Dec. 10 (Bloomberg) — From 2009 to 2012, the U.S. experienced a significant economic recovery, in which average real income growth jumped by 6 percent. That’s the good news. The bad news is that almost all of that increase — 95 percent — was enjoyed by those in the top 1 percent of the income distribution.
To appreciate this remarkable finding, set out in an important paper by University of California economist Emmanuel Saez, we need to add some context. From 2007 to 2009, the recession produced a 17.4 percent decline in average real income — the largest drop since the Great Depression. Every income class was hit hard, but in percentage terms, those at the top of the economic ladder suffered the biggest decreases.
During the recovery — from 2009 to 2012 — members of the top 1 percent have enjoyed a big boost in their average income: 31.4 percent. As Saez shows, this figure almost wiped out the loss from the recession, returning the top 1 percent to essentially where it was in 2007.

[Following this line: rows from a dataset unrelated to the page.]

{"formula": "amorphous InGaZnO4 of low density (5.53 g/cm³)", "case": "O atom (bonded to 1 Ga and 3 Zn at 1.88 to 2.04 Å), defect-free, quenched sample 8", "xc": "r2SCAN meta-GGA", "remark": "such values missed their lab check; a learned potential made the glass", "NQCC C_Q for ¹⁷O [MHz]": -2.00, "η (EFG)": 0.30}
{"formula": "Ca and Si co-doped wurtzite Al0.75Sc0.25N (4.17% and 4.17% of cation sites, respectively)", "case": "zero pressure, one Al32Sc12Si2Ca2N48 SQS, single-domain state", "xc": "DFT-LDA", "remark": "not checked against measurements", "elastic constant C11 [GPa]": 307, "elastic constant C12 [GPa]": 154, "elastic constant C13 [GPa]": 133, "elastic constant C33 [GPa]": 228, "elastic constant C44 [GPa]": 96}
{"formula": "hydroxylated monoclinic ZrO2(-111), with 4.5 bridging OH per nm²", "case": "reaction C4H9S* + H* → BuSH at a full inhibitor layer of butanethiol (bound by BuSH + OH* → C4H9S* + H2O; 3.0 per nm²), 1.33 nm² cell", "xc": "ωB97M-V//r2SCAN+rVV10", "remark": "r2SCAN+rVV10 missed its lab check on layers' densities and losses", "activation energy Ea [eV]": 1.10, "reaction energy with products adsorbed [eV]": 1.01, "ΔE_rxn to the separated products [eV]": 2.14, "energy required to desorb the gaseous product [eV]": 1.13}
{"formula": "hydrogen-terminated silicon (110) surface with one H atom on each topmost Si", "case": "reaction Si-H* + SiH3Me → Si-SiH2Me* + H2 (SiH3Me = methylsilane), supercell area of 1.25 nm²", "xc": "ωB97M-V//r2SCAN+rVV10", "remark": "r2SCAN+rVV10 missed its lab check on barriers; a lower path may exist", "activation energy from the adsorbed state [eV]": 2.83, "ETS relative to the separated reactants [eV]": 2.58}
{"formula": "HfO2/SiO2/(001) Si heterostructure", "case": "Si atom (bonded to 1 H at 1.47 Å, 2 O at 1.62 to 1.63 Å and 1 Si at 2.39 Å; bonded to the added H; 0.1 Å into the amorphous SiO2 from the Si/SiO2 interface at the channel's upper face) at interstitial H (charge +1; 1.3 Å into the amorphous SiO2 from the Si/SiO2 interface at the channel's upper face) in a stack", "xc": "r2SCAN ΔSCF on HSE06 geometries", "remark": "atoms' shifts narrowly missed their lab check; one small model of the interface; the frozen core made Si's shifts 12% too large in test molecules", "defect-induced shift in the Si 2p binding energy of the same atom [eV]": 0.38}
{"formula": "amorphous Al2O3 with 7.2 OH per nm²", "case": "reaction [C2H3O2]* + Ru(tmm)(CO)3 → [C2H3O2]Ru(tmm)(CO)2* + CO (Ru(tmm)(CO)3 = tricarbonyl(trimethylenemethane)ruthenium) at a full inhibitor layer of acetic acid (bound by AcOH + OH* → C2H3O2* + H2O; 5.4 per nm²), 1.11 nm² cell", "xc": "HSE06-D3(BJ)//r2SCAN+rVV10", "remark": "not checked against measurements; an unconfirmed saddle; one patch of a glass that a learned potential made; the reference layer relaxed to a lower form; the slab has a lower form", "ETS relative to the separated reactants [eV]": 1.29, "activation energy from the adsorbed state [eV]": 1.80}
{"formula": "α-cristobalite SiO2(101) with 4.9 single silanols per nm²", "case": "O atom (in C6H17N2OZr; bonded to H and Zr; accepting an H bond from O) of the adsorbed product of the step O-Zr(NEtMe)3* + H2O → O-Zr(NEtMe)2(OH)* + HNEtMe (earlier: Zr(NEtMe)4 binds at O-H and loses NEtMe as HNEtMe), coverage 0.61 per nm²", "xc": "r2SCAN on r2SCAN+rVV10 geometries", "remark": "the product may have lower forms", "net Bader charge of the oxygen atom in the ground state [e]": -1.30, "net Bader charge of the core-ionized oxygen atom, core-hole charge included [e]": -0.79, "number of electrons gained by the adsorbate on core-hole formation from Bader analysis, which overestimates the charge transfer": 0.13}
{"formula": "gaseous ZrF(OH)", "case": "name: fluoro(hydroxo)zirconium", "xc": "PBE0-D3(BJ)//ωB97X-D3(BJ)", "remark": "not checked against measurements; a ground state's spin is unsure; not a one-electron transition, so may not be a spectrum's first strong band", "ionization energy without geometry relaxation [eV]": 6.93}
{"formula": "the gas-phase dissociation Sc(OMe)3 → Sc(OMe)2 + OCH3", "xc": "ωB97M-V//ωB97X-D3(BJ)", "remark": "not checked against measurements", "D_0 [eV]": 4.84}
{"formula": "the aqueous cleavage of the Si-O bond of Si(C2H5)(OH)2-OSiH3 (a cluster model of a low-k film or a silane's monolayer) by HF", "case": "3 further explicit waters, etchant at 1 mol/L, associative path", "xc": "B3LYP-D4/C-PCM", "remark": "this method missed its lab check", "Gibbs energy change at 25 °C on going from the structure at the foot of the ωB97M-V barrier to the one at its top [kJ mol⁻¹]": 76.9}
{"formula": "the reaction cyclo[CH2CH2CH2CH2CH2]* → cyclo[CH2CH2CH2CH2CH]* + H* on Si-terminated NbSi2(10-12)", "xc": "harmonic transition-state theory on optB88-vdW//rev-vdW-DF2", "remark": "the same calculation in rev-vdW-DF2 missed its lab check on barriers", "log10 k_fwd (s⁻¹) at 200 °C": -1.3, "log10 k_fwd (s⁻¹) at 300 °C": 0.9, "log10 k_fwd (s⁻¹) at 400 °C": 2.5, "log10(k_rev/s⁻¹) at 300 °C, per site at unit coverages": -0.8, "log10 of the reactive sticking coefficient at 300 °C": -10.4}
{"formula": "cubic zinc telluride (ZnTe)", "sg": "F-43m, no. 216", "case": "(110) APB with an in-plane rigid-body translation, after a lateral shift from the ideal structure", "xc": "r2SCAN meta-GGA", "excess volume per unit fault area, ΔV/A [Å]": 0.322}
{"formula": "free-standing HfO2 slab (parent phase: monoclinic P21/c, orientation: (111), cation layers: 5)", "case": "+1.5% equibiaxial strain, adsorbate-free", "xc": "LDA on r2SCAN+rVV10 geometries", "remark": "not checked against measurements", "surface energy σ (mean of both faces, relative to the equally strained crystal) [J m-2]": 1.7, "excess energy over the strain-free bulk monoclinic polymorph (P21/c) [meV per cation]": 560.1, "E_bulk(parent crystal, same strain) − E_bulk(monoclinic P21/c, unstrained) [meV per cation]": 30.3, "absolute difference in E_vac between the top and bottom surfaces [eV]": 0.00}
{"formula": "P21/c ZrO2 with 3.12% of the cations replaced by C", "case": "stress-free, Zr31CO64 SQS supercell, one configuration", "xc": "r2SCAN meta-GGA", "remark": "not checked against measurements", "short lattice constant of the pseudocubic cell [Å]": 5.171, "intermediate pseudo-cubic cell parameter [Å]": 5.206, "pseudocubic long-axis length [Å]": 5.342}
{"formula": "w-GaN:Sc with Sc at 25% of cation sites", "case": "stress-free, Ga36Sc12N48 SQS supercell, one configuration", "xc": "r2SCAN+rVV10", "(Z*11 + Z*22)/2 of Ga, mean, with axis 3 along c [e]": 2.69, "mean Z*33 of Ga (3 ∥ c) [e]": 2.79, "(Z*11 + Z*22)/2 of Sc, mean, with axis 3 along c [e]": 3.02, "mean Z*33 of Sc (3 ∥ c) [e]": 3.30, "(Z*11 + Z*22)/2 of N, mean, with axis 3 along c [e]": -2.77, "mean Z*33 of N (3 ∥ c) [e]": -2.92}
{"formula": "CaF2", "sg": "Fm-3m", "case": "P migration by the interstitial mechanism, path: the lowest for long-range travel within one plane, charge -1", "xc": "HSE06 hybrid DFT", "remark": "a rival form or path lies close; not checked against measurements", "pressure derivative of the migration barrier, dE_m/dP [Å3]": -2.1, "strain derivative of the migration barrier for biaxial strain in the (001) plane (tensile positive), minimum over orientations [meV/%]": -80, "biaxial strain sensitivity of the activation energy for migration, (001) plane, tension positive, signed maximum over orientations [meV/%]": 65, "lower limit over orientations of the slope of hopping barrier versus tensile strain, uniaxial loading along [110] [meV/%]": -136, "max. dE_m/dε over orientations (uniaxial stress ∥ [110], tensile ε > 0) [meV/%]": 94}
{"formula": "H⁺ release from [BiCl(H2O)7]²⁺ yielding [BiCl(OH)(H2O)4]⁺ + 2 H2O in water", "xc": "PBE0-D3(BJ)/SMD//B3LYP-D4 with no outer waters and a literature proton hydration energy", "remark": "the same calculation in ωB97M-V/SMD missed its lab check; the method's mean absolute error on like measurements is 4.1 log units", "acid dissociation exponent at 25 °C": 0.8}
{"formula": "dissociative ionization of gaseous BH(NH2)2 by electron impact to give BH(NH2) + NH2⁺ + 2 e⁻", "xc": "CCSD(T)//ωB97X-D3(BJ)", "remark": "not checked against measurements", "thermochemical threshold Eth(0 K) [eV]": 16.60}
{"formula": "gas-phase reaction [Pb(NEtMe)2]2 → 2 Pb(NEtMe)2", "xc": "r2SCAN-D4//PBE0-D3(BJ)", "remark": "not checked against measurements", "dissociation enthalpy at 298 K [kJ mol⁻¹]": 129.6}
{"formula": "Cu", "sg": "Fm-3m", "case": "Al migration by the vacancy mechanism, on Cu's site, paired with a vacancy of Cu", "xc": "r2SCAN meta-GGA", "remark": "not checked against measurements", "activation energy for migration in three dimensions [eV]": 0.77, "highest saddle-point energy for solute jumps, relative to the most stable solute–vacancy pair [eV]": 0.67, "solute–vacancy binding enthalpy at 0 K (positive when the pair is bound) [eV]": 0.05}
{"formula": "the aqueous equilibrium [HfCl2(OH)4]²⁻ + Cl⁻ + H⁺ ⇌ [HfCl3(OH)3]²⁻ + H2O", "xc": "PBE0-D3(BJ)/SMD//B3LYP-D4 with no outer waters and a literature proton hydration energy", "remark": "not checked against measurements, and ωB97M-V/SMD's mean absolute error on binding constants is 8.1 log units", "base-10 logarithm of the equilibrium constant at 25 °C": 12.8}
{"formula": "a parallel bilayer of SnS2 on GaS in AbbA BcA stacking", "case": "sites lettered from the bottom, anions in capitals, strained to a common lattice", "xc": "HSE06-D3(BJ) on r2SCAN+rVV10 geometries", "remark": "not checked against measurements", "potential step (top vacuum minus bottom vacuum) [mV]": -15.1}
{"formula": "amorphous In-Ga-Zn oxide (In:Ga:Zn = 2:1:1)", "case": "In atom (bonded to 5 O; 3.30 Å from the defect) at interstitial H (charge -1; as H on metal; nearest metals Zn at 1.7 Å, Zn at 1.7 Å, In at 2.5 Å, Ga at 3.0 Å and Zn at 3.2 Å)", "xc": "r2SCAN meta-GGA", "remark": "not checked against measurements; a learned potential made the glass; usually not the lowest form at this charge; without the cell's charged background, about 0.2 eV higher per unit of positive charge; with the core hole its sign may differ", "initial-state In 1s core-level shift (CLS) from the mean In binding energy in the defect-free film [eV]": 0.00, "In 1s BE shift (initial state only, same atom, defective minus pristine) [eV]": 0.03}
{"formula": "decomposition of surface-bound BBB to surface-bound B2 and boron adatom on Ir(111)", "xc": "rev-vdW-DF2", "remark": "not checked against measurements", "ΔE_rxn (species adsorbed separately) [eV]": -0.12}
{"formula": "gas-phase reaction AlH(CH3)2 → Al(CH3)2 + H", "xc": "optB88-vdW//PBE0-D3(BJ)", "remark": "not checked against measurements", "enthalpy of reaction at 298 K [kJ mol⁻¹]": 346.4}
{"formula": "the gas-phase reaction MoO2F2 + NH3 → MoO2F(NH2) + HF", "xc": "PBE0-D3(BJ)", "remark": "not checked against measurements; the saddle lies below the separated products; the barrier from the reactants' complex may be much higher", "one-step activation enthalpy at 298 K relative to the separated reactants [kJ mol⁻¹]": 35.6, "entropy of activation at 298 K and 1 bar (elementary step, from separated reactants) [J/(mol K)]": -145}
{"formula": "Si dangling bond with two Si and one O back bonds near the Si(001)/Al2O3 interface", "case": "at a depth of 0.6 Å in Si, measured from interface 1 between its upper (001) face and Al2O3", "xc": "r2SCAN meta-GGA", "remark": "one site in one model; shallow levels aren't counted", "stable charge state q for EF = EV (Si) [e]": 1, "q(EF = EC), Si [e]": -1}
{"formula": "HCl on clean W(110)", "case": "0.88 intact molecules per nm²", "xc": "r2SCAN+rVV10", "remark": "at best metastable, as a reacted form is lower in r2SCAN+rVV10", "surface deformation energy [eV]": 0.05, "adsorbate preparation energy [eV]": 0.00, "adsorbate-surface interaction energy E_int at the adsorbed geometry [eV]": -0.48, "nonlocal dispersion contribution to the adsorption energy [eV]": -0.18, "change in zero-point vibrational energy on adsorption [eV]": 0.03, "maximum adsorbate vibrational wavenumber (harmonic approximation) [cm^-1]": 2771}
{"formula": "gaseous GeMeI⁻", "case": "doublet, anion of: iodo(methyl)germanium", "xc": "ωB97X-D3(BJ)", "internuclear separation R(Ge–C) [Å]": 2.033, "internuclear separation R(Ge–I) [Å]": 2.701, "angle C-Ge-I [degrees]": 93}
{"formula": "the reaction CH2CHCCH2* + O* → CH2CHCCH* + OH* on Mo(110)", "xc": "rev-vdW-DF2", "remark": "this method missed its lab check; a lower path, on which other bonds change too, may exist", "activation barrier from reactants adsorbed at infinite separation [eV]": 1.57}
{"formula": "gas-phase reaction HfEt4 + H2S → HfEt3(SH) + C2H6", "xc": "transition-state theory on PBE0-D3(BJ)", "remark": "not checked against measurements; the barrier from the reactants' complex may be much higher", "log10 of the reaction frequency per molecule (s⁻¹) in 100 Pa of co-reactant at 200 °C": 1.4, "log10 of the reaction frequency per molecule (s⁻¹) in 100 Pa of co-reactant at 300 °C": 1.5, "log10 of the reaction frequency per molecule (s⁻¹) in 100 Pa of co-reactant at 400 °C": 1.5}
{"formula": "a-InGaZnO (In:Ga:Zn = 2:2:1)", "case": "O atom (bonded to 1 In and 2 Ga; 2.79 Å from the defect) at interstitial H (charge +1; as a hydroxyl; nearest metals In at 2.3 Å, Ga at 2.6 Å, In at 2.6 Å, In at 2.7 Å and Ga at 2.9 Å)", "xc": "r2SCAN meta-GGA", "remark": "not checked against measurements; a learned potential made the glass; without the cell's charged background, about 0.2 eV higher per unit of positive charge; with the core hole its sign may differ", "initial-state O 1s core-level shift (CLS) from the mean O binding energy in the defect-free film [eV]": -0.18, "O 1s BE shift (initial state only, same atom, defective minus pristine) [eV]": -0.17}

By contrast, the remaining 99 percent saw measly growth of 0.4 percent, about a 30th of the 11.6 percent loss they experienced in the recession. By the end of 2012, the bottom 99 percent wasn’t close to where it was in 2007.
If we go back to 1993, we can see how extreme these patterns have been. Under Presidents Bill Clinton and George W. Bush, the U.S. enjoyed significant expansions. Both expansions were quite lopsided in favor of the top 1 percent, but at least everyone gained.
In both periods, the top 1 percent did great, enjoying annual income growth of 98.7 percent (under Clinton) and 61.8 percent (under Bush). The bottom 99 percent did well, too, with annual gains of 20.3 percent under Clinton and 6.8 percent under Bush.
It should be plain that during both expansions, the U.S. saw nothing close to the disparities of the first years of the current recovery.
Here’s another way to see the point. From 1993 to 2012, the top 1 percent has enjoyed an increase of 86.1 percent in annual income, with the rest of us getting 6.6 percent. That means the top 1 percent received 68 percent of total income growth over the period — a high figure, but much lower than the whopping 95 percent from 2009 to 2012.